Re: LCA: Getting started with tools, signs and activity

From: Steven Thorne (sthorne@psu.edu)
Date: Thu Jun 16 2005 - 13:37:28 PDT


Hi all --

Following up on Gordon Well's post, I too believe
there is a distinction between (material) tools
and semiotic (language-based) signs. But the
dividing line between them is problematic,
especially in the area of pre-existence vs.
dialogical emergentism (a binary that is
analytically useful but ontologically too
discrete).

Material tools do exist in material form prior to
use whereas the actual vocalized utterance,
scribble on the page, ASL sign, or pixel on a
screen display does not. However, there is also a
case to be made that material tools, in part,
dialogically achieve their ideality through the
immediacy of use. For instance, two users may
differentially understand and employ the "same"
material tool, or adapt to or learn from one
another's tool use over time. Or together users
will create a new culture-of-use for a tool.

With language, I will pose the counter point.
Each instantiation of an utterance carries with
it the redisua of prior occasions of use. As
Gordon intimated, this is one of Bakhtin's
primary contributions, that language use and
learning is a process, more or less creative, of
the appropriation of others' words (I paraphrase
Bakhtin here), with both anaphoric and cataphoric
forces mediating its construction.

In this sense, while many facets of communicative
activity are emergent, signs are, in a very real
sense, pre-existing, at least in ideal forms.
Indeed, as Jim Lantolf and I describe in our
paper for this week, corpus analytic research
demonstrates that supra-word constructions and
formulaic sequences (i.e., pre-existing
utterances) comprise the majority of both spoken
and written utterances.

Though it is likely unnecessary to say this to
participants on xmca, language matters both at
qualitative (meaning, significance) and
quantitative (frequency and distribution) levels.
As the L1 researcher Dan Slobin argued more than
20 years ago that "language evokes ideas; it does
not represent them" and "linguistic expression is
Š not a natural map of consciousness or thought.
It is a highly selective and conventionally
schematic map" (1982: 132).

This articulates with our interest in cognitive
linguistics and linguistic relativity research.
Contemporary efforts in this area, while not
uncontroversial, provide compelling empirical
support for the relations between communicative
activity and the formation of higher order mental
functions (discussed not so much in the intro
chapter available for this minicourse but later
in the book).

Returning to the opposition that opened this post
- I'll finish up with a sticky utterance.
Building on Rommetveit, it is clear that
dialogical contingencies radically shift the
contours of languaging activity and its relation
to perception and cognition. But so too is there
a dialectical tension between the "pre-existing"

EXERCISE PROMPT: According to the message on tools and signs, what do supra-word constructions and formulaic sequences comprise, as demonstrated by corpus analytic research?

EXTRACTED ENTRIES:
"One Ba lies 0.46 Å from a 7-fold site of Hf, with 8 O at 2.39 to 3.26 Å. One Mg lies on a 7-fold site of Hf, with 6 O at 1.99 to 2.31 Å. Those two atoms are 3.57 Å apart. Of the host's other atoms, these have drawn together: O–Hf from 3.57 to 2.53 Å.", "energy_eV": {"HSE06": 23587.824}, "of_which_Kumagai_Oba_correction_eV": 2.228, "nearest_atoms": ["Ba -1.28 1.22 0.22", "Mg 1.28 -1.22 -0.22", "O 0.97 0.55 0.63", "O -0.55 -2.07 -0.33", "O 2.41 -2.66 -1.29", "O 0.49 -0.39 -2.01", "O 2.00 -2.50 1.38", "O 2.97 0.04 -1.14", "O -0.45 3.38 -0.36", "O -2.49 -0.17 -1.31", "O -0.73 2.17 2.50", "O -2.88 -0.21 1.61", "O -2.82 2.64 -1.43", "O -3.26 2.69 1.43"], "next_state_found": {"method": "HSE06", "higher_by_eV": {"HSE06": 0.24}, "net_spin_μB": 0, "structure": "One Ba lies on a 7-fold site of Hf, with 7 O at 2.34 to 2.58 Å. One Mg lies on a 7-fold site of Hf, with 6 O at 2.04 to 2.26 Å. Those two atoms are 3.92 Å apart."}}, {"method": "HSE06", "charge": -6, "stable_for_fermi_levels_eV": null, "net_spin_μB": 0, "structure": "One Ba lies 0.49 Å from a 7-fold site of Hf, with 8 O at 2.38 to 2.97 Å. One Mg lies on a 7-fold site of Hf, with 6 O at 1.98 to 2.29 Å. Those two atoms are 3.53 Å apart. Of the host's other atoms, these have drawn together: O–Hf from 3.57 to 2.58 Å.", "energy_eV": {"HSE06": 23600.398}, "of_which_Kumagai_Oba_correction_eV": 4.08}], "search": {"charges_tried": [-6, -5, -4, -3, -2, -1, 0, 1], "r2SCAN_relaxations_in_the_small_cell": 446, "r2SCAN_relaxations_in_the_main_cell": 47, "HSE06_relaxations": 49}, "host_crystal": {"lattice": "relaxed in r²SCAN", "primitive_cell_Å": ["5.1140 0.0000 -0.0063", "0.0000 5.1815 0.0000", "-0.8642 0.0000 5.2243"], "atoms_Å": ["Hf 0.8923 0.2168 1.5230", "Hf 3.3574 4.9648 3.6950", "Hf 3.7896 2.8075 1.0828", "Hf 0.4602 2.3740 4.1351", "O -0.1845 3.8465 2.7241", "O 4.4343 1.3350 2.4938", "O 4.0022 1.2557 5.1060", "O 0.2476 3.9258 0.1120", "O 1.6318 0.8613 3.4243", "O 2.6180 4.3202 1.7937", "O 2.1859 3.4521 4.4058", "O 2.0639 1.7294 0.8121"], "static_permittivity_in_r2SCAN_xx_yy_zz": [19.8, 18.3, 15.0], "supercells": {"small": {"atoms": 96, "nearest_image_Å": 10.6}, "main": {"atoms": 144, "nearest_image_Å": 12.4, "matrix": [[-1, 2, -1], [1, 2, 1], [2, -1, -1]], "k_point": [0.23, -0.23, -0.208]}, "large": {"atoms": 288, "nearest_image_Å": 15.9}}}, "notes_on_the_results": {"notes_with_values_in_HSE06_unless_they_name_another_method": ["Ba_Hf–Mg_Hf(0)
---
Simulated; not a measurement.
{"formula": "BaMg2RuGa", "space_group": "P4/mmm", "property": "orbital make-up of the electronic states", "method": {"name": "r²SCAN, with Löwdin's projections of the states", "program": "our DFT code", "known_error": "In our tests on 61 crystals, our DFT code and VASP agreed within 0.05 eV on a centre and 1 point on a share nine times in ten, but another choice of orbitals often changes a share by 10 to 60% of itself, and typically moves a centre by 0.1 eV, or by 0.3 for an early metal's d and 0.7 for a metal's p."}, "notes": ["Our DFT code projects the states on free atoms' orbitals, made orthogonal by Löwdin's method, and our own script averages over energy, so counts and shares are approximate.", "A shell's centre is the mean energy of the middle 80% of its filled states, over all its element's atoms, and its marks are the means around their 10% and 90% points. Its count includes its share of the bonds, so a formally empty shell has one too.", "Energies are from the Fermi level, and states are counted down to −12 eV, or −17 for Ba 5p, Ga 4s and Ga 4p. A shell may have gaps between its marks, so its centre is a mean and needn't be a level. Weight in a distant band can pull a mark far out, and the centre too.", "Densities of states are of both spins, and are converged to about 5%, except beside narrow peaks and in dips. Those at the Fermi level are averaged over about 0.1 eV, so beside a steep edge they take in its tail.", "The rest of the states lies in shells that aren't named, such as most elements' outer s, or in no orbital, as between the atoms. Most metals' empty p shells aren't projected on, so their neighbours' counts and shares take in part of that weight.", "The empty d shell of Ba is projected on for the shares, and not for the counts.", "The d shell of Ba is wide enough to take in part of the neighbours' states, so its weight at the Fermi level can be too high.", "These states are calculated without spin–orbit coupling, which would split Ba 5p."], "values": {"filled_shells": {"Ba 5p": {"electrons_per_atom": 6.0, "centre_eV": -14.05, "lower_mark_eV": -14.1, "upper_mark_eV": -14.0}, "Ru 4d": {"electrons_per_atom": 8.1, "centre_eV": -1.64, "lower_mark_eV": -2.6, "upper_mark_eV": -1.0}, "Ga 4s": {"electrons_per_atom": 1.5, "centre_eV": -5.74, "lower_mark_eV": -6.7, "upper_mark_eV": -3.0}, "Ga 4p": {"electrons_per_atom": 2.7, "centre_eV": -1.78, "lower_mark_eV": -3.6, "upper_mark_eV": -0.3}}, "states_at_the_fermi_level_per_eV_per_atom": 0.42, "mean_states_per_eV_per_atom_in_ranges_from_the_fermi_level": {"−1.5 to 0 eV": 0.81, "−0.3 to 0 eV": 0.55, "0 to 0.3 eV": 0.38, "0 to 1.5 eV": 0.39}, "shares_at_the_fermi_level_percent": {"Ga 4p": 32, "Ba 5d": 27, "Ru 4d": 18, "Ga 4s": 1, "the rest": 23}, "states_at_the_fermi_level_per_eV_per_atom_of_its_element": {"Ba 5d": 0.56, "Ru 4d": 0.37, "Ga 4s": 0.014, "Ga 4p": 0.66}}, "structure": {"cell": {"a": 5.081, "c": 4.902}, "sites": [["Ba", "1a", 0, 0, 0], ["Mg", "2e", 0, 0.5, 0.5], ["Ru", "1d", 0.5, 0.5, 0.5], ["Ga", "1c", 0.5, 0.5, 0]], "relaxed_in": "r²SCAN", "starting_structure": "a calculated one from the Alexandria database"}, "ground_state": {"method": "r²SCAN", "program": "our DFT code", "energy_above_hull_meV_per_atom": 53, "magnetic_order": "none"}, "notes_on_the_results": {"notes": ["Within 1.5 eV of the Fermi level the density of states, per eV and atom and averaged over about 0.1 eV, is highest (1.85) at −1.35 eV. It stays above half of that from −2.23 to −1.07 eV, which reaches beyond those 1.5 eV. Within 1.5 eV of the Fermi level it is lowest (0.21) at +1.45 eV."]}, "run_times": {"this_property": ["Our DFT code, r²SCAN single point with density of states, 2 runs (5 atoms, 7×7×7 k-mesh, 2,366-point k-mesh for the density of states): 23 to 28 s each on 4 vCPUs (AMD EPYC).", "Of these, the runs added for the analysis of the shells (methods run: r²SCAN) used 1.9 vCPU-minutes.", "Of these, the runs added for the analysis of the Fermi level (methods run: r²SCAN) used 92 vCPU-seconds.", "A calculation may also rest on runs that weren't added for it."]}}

TASK OUTPUT: The majority of both spoken and written utterances.